Ten months ago, Albemarle County Supervisors authorized County Executive Jeffrey Richardson to proceed with the purchase of 462 acres around the Rivanna Station military base.

In late March, Richardson filed for a rezoning with the county’s Community Development Department to rezone just over a third of that land for economic development purposes.

“A key element of Rivanna Futures is the establishment of an Intelligence and National Security Innovation Acceleration Campus, a place for public sector organizations, private sector businesses, and academic institutions to work together to co-create solutions to the biggest challenges facing our nation and the world,” reads the executive summary for the request to convert the land to light industrial.
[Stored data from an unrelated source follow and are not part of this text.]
First-principles data

transition-state theory on r2SCAN+rVV10 gives the etch step (*Si)(*SiH)2SiH + CF2(g) → (*Si)(*SiH)SiH-CF2-*SiH (CF2 inserting into the Si-Si chain bond) on (110)-oriented silicon in which every top surface atom carries one H atom (A_cell = 1.25 nm²) (remark: this method missed its lab check on barriers) a common logarithm of the rate in s⁻¹ per empty site for crossing the barrier from the gas at 1 Torr and 25 °C of -3.2, a common logarithm of the rate in s⁻¹ per empty site for crossing the barrier from the gas at 1 Torr and 250 °C of -1.3, a common logarithm of the rate in s⁻¹ per empty site for crossing the barrier from the gas at 1 Torr and 600 °C of -0.2 and a log10 of the rate constant in s⁻¹ for reaction from the adsorbed state at 25 °C of 5.0.
ωB97M-V//r2SCAN+rVV10 predicts that hexafluorobutadiene adsorbed on bare anatase TiO2(101) (coverage 0.86 per nm², reacted: 2 of its F on 1 Ti, rearranged, and in the adsorbate 1 C-C bond formed) (remark: not checked against measurements; other products may be lower) has a reactive adsorption energy from the gas (negative if exothermic) of -1.20 eV.
DFT-PBEsol predicts that rutile TiO₂ with 2 Ti replaced by La and 1 oxygen vacancy in a supercell of 8 formula units (lowest-energy configuration found, relaxed to zero stress, space group P1, ideal rutile axes with a ≤ b, single domain at 0 K and constant strain) (remark: the same calculation in r2SCAN+rVV10 missed its lab check; the rutile cell is probably only metastable; the rutile cell is partly reconstructed; undoped rutile TiO2 comes out much too soft) has a mean static relative permittivity of 27.2, an εa(0) of 23.6, an εb(0) of 24.3 and a static dielectric constant along c of 33.6.
DFT-r2SCAN gives a nearest-neighbor Hᵢ–C_O pair in monoclinic Ga₂O₃ (charge +1, at a 3-fold site of O, C1 symmetry, atom: the defect's H, with 1 O as neighbours) a H···A distance (A = nearest acceptor faced by O–H, here O) of 1.45 Å, an O···O distance to the nearest acceptor that the O–H bond points toward of 2.49 Å and a ∠O–H···O (nearest acceptor faced by O–H) of 178 degrees.
ωB97M-V//ωB97X-D3(BJ) gives the NH₂⁺ + RuCl₂ + 2e⁻ fragmentation channel of gas-phase RuCl₂(NH₂) under electron impact (remark: not checked against measurements) a thermodynamic energy threshold E_thr at 0 K of 13.29 eV.
ωB97M-V/SMD//B3LYP-D4 gives transition state 1 of the Si(NH₂)₂(OH)-NHSiH₃ + H₂F₃⁻ reaction in water (Si-N cleavage, silicon nitride cluster model) (3 further explicit waters, etchant at 1 mol/L, associative path; at this point: Si-F forms) a Wiberg bond index (WBI) for the Si-N bond to the departing group of 0.82, a charge of the central Si in Knizia's intrinsic atomic orbital scheme of 1.81 e, an intrinsic atomic orbital (IAO) charge of the departing nitrogen of -1.18 e and a Wiberg bond index of the forming Si–F bond of 0.13.
DFT-r2SCAN gives a Ga atom (with a share of the trapped electrons; neighbours O at 1.89, 1.94 and 1.97 Å; nearest metal Zn at 2.36 Å; 2.51 Å from the defect) at interstitial H (charge -1; as a hydroxyl; nearest metals Ga at 2.3 Å, Ga at 2.5 Å, Ga at 2.6 Å, Zn at 3.1 Å and Zn at 3.1 Å) in amorphous Ga-Zn oxide (Ga:Zn = 1:2) (remark: a learned potential made the glass; metals trap two of the electrons, and in HSE06 such forms are almost never as stable as charge +1) a change in s-orbital occupation in the atomic sphere relative to the same atom in the defect-free structure of 0.12.
LAK on r2SCAN geometries predicts that an O atom (bonded to 1 In and 3 Zn; 3.56 Å from the defect) at interstitial H (charge -1; as a hydroxyl; nearest metals Ga at 2.4 Å, Zn at 2.5 Å, Ga at 2.5 Å, Zn at 2.7 Å and Zn at 2.8 Å) in a-InGaZnO₄ cooled at a rate of 3 × 10¹² K/s (remark: such values missed their lab check; a learned potential made the glass; it may ionize in a larger cell; metals trap two of the electrons, and in HSE06 such forms are almost never as stable as charge +1; includes a lasting rearrangement of the glass) has a C_Q(¹⁷O) of 2.50 MHz.
LDA on r2SCAN+rVV10 geometries gives La on the Hf sublattice paired with a missing O atom at the 180° ferroelectric domain wall on (100) in polar orthorhombic (Pca2₁) Hf₀.₅Zr₀.₅O₂ (tetragonal pattern maintained, in-register polar layers, cation planes alternating along the c axis, defect charge +1, sites (0, 0, 0) and (0.25, -0.25, 0.25) in nonpolar parent coordinates, O site with CN = 3, DW area per defect 51 Å²) (remark: not checked against measurements; the defect changes its form as the wall passes; the defect's form is only metastable; uncorrected for its images' field, which can attract the wall) a defect energy offset between the two domains, magnitude of 0.529 eV.
DFT (LDA) gives rock-salt MgO with 2 Be for Mg in 16 formula units (one quasi-random cell, (111) film clamped to the lattice of VN, space group P1, pseudocubic axes a ≤ b ≤ c, single domain at 0 K and fixed strain) (remark: not checked against measurements; r2SCAN+rVV10 misses the rise in permittivity seen in real (Be,Mg)O films) an effective out-of-plane k value over ±1 MV/cm of 9.61, an induced out-of-plane polarisation at a field of 1 MV/cm of 0.76 μC cm⁻² and an energy-storage density W at 1 MV/cm normal to the film of 0.38 J/cm³.
DFT-r2SCAN predicts that a nearest-neighbor Hᵢ–Ge_Al pair in alpha-Al₂O₃ (space group R3̄c, no. 167) (charge state 0, C3 symmetry) has a d(H–Ge) at the defect of 1.485 Å and a total magnetic moment (spin contribution) of 0 μ_B.
DFT-r2SCAN predicts that wurtzite AlN alloyed with Mg and V at 25% and 12.5% of the cation sites, respectively (relaxed lattice parameters and positions (zero stress), one Al₃₀Mg₁₂V₆N₄₈ SQS, no configurational averaging) (remark: the gap is narrow, which makes responses unsure) has a static relative permittivity εr normal to c at constant strain of 10.08 and a static dielectric constant along c at fixed strain of 12.80.
transition-state theory on r2SCAN+rVV10 gives Mo(CO)6 adsorbed on a full inhibitor layer of (dimethylamino)trimethylsilane (bound by SiMe3(NMe2) → SiC5H14N* + ½ H2; 2.0 per nm²), less one molecule per cell, on bare Mo(110) (1.54 nm² cell, gas at 10 Pa) (remark: not checked against measurements; the adsorbed molecule has taken so much charge that it has all but reacted; with estimated vibrations) a log10(θ) at adsorption-desorption equilibrium for the intact molecule, 250 °C, reactions ignored of 0.0.
scalar-relativistic MP2 predicts that the Be–Kr pair (neutral atoms, isolated) (b = 0 trajectory on the lowest electronic state found, as a function of relative translational energy) (remark: not checked against measurements) has an internuclear separation at closest approach for E = 1 eV of 2.248 Å, an internuclear separation at closest approach for E = 3 eV of 1.751 Å, an internuclear separation at closest approach for E = 10 eV of 1.371 Å, an internuclear separation at closest approach for E = 30 eV of 1.083 Å, an internuclear separation at closest approach for E = 100 eV of 0.772 Å and an internuclear separation at closest approach for E = 300 eV of 0.532 Å.
DFT-PBEsol gives H interstitial migration in fcc Rh (path: the lowest for long-range travel) (remark: this method missed its lab check) an Em(ΔV/V0 = -1.5%, hydrostatic strain) of 0.518 eV, an Em(ΔV/V0 = +1.5%, hydrostatic strain) of 0.451 eV, a lowest migration barrier over all orientations under -2% biaxial strain in the (111) plane of 0.505 eV, a lowest migration barrier over all orientations under +2% biaxial strain in the (111) plane of 0.333 eV, a minimum hopping barrier among orientations at ε = -1% under uniaxial stress σ ∥ [100] of 0.492 eV and a minimum hopping barrier among orientations at ε = +1% under uniaxial stress σ ∥ [100] of 0.475 eV.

The county hired Line and Grade to make its case to staff and the Board of Supervisors, and the rezoning application builds off a previous study the firm conducted before the deal with developer Wendell Wood closed.
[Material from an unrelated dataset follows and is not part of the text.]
PET-OMat-S (machine-learned potential) run on GaNiFeMn (F-43m) finished: bulk modulus = 176 GPa
HSE run on CrNaF6 (R-3) finished: largest spin moment on one atom = 1.021 μB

Albemarle paid $58 million for the land to serve as a buffer for the National Ground Intelligence Center, the Defense Intelligence Agency, and other related government agencies. Albemarle wants to improve the site’s marketability.
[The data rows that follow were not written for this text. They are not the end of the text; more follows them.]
DFT results

formula, system, method, remark, result
otherwise H-covered Si(110), "band of the Si-H stretch of SiH2 bonded to Cl and Ge (2 modes per cell) at the reacting site before the step SiH2Cl* → SiH* + HCl(g) (at two bonded surface atoms (Ge-SiH2Cl and Ge-H)), 1.3 nm² cell", PBEsol, "not checked against measurements; rough, from few k-points", in-plane IR intensity per cell (x + y) 280 km/mol
α-cristobalite SiO₂(101) surface with 4.9 single silanol groups per nm², "band of the Si-O stretch of OH bonded to Si (mixed with the bend of OH bonded to Si; motion of the slab's own bonds; 4 modes per cell) at the reacting site before the step O-H* + Hf(MeCp)2Me(OMe) → O-Hf(MeCp)2(OMe)* + CH4, simulation cell of 1.6 nm²", r2SCAN+rVV10, not checked against measurements, surface-normal component of the infrared intensity per cell 370 km/mol
"OH-covered monoclinic HfO₂(1̄11) (2.3 terminal OH nm⁻², 2.3 bridging OH nm⁻²)", "band of the Hf-Cl stretch of Cl bonded to Hf (one mode per cell) at the reacting site before the step (O)2HfCl2* + H2O → (O)2HfCl(OH)* + HCl (earlier: HfCl4 binds at O-H and loses Cl as HCl, then the grafted group loses Cl as HCl to another O-H), simulation cell of 1.3 nm²", r2SCAN+rVV10, not checked against measurements, surface-normal component of the infrared intensity per cell 14 km/mol
H-terminated Ge(100)-(2×1) (one H per dimer atom), "band of the Mo-Cl stretch of Cl bonded to Mo (mixed with the skeletal bend at Mo bonded to Cl, Ge and two O; one mode per cell) at the reacting site after the step Ge-H* + MoO2Cl2 → Ge-MoO2Cl* + HCl, simulation cell of 1.3 nm²", PBEsol, "not checked against measurements; the product may have lower forms; rough, from few k-points", in-plane IR intensity per cell (x + y) 50 km/mol
AlN(0001) surface with 75% of the surface Al sites terminated by NH₂ and 25% by NH₃, "band of the Al-N stretch of NH2 bonded to Al (mixed with the motion of the slab's own bonds; the higher in wavenumber of 2 such; one mode per cell), simulation cell of 1.0 nm²", r2SCAN+rVV10, "not checked against measurements; the slab has an unscreened polarization field; less sure, as it couples to atoms that were held", surface-normal component of the infrared intensity per cell 260 km/mol
pristine Ru(0001) slab, "band of the N-H stretch of NH bonded to N and two Ru (one mode per cell) at the reacting site after the step N2H4 → NHNH2* + H* (N2H4 dissociates at a bond to H), simulation cell of 1.0 nm²", PBEsol, not checked against measurements; the product may have lower forms, surface-normal component of the infrared intensity per cell 3.0 km/mol
"hydroxylated α-Al2O3(0001), with 15.3 bridging OH per nm²", "band of the bend of OH bonded to two Al (mixed with the bend of OH bonded to two Al and Hf; the lower in wavenumber of 2 such; one mode per cell) at the reacting site after the step O-H* + HfCl4 → O-HfCl3* + HCl, 1.4 nm² cell", r2SCAN+rVV10, not checked against measurements; the product may have lower forms, surface-normal component of the infrared intensity per cell 19 km/mol
β-Si3N4(0001) with 6.0 NH2 and 6.0 NH per nm², "band of the bend of NH bonded to two Si (the lower in wavenumber of 2 such; one mode per cell) at the reacting site before the step N-H* + SiMe3Cl → N-SiMe2Cl* + CH4, 1.5 nm² cell", PBEsol, "not checked against measurements; less sure, as it couples to atoms that were held; rough, from few k-points", in-plane IR intensity per cell (x + y) 32 km/mol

According to the Weldon Cooper Center at the University of Virginia, the defense sector is now the second-largest industry in the region, with an annual impact measured in 2023 at $1.2 billion. Albemarle sees development of a portion of the land as an investment in the future.

“Initial estimates suggest that when fully developed, Rivanna Futures could provide nearly 873 new jobs with median incomes of $81,000 a year,” the summary continues.

At this time, the county does not anticipate residential units on the land, according to an impact statement. Just under two acres of the land is outside of the county’s development area.

David Swanson is a Charlottesville-based peace activist who is troubled by Albemarle’s investment in the property. If the military wants protected land, he says, it should pay for it themselves.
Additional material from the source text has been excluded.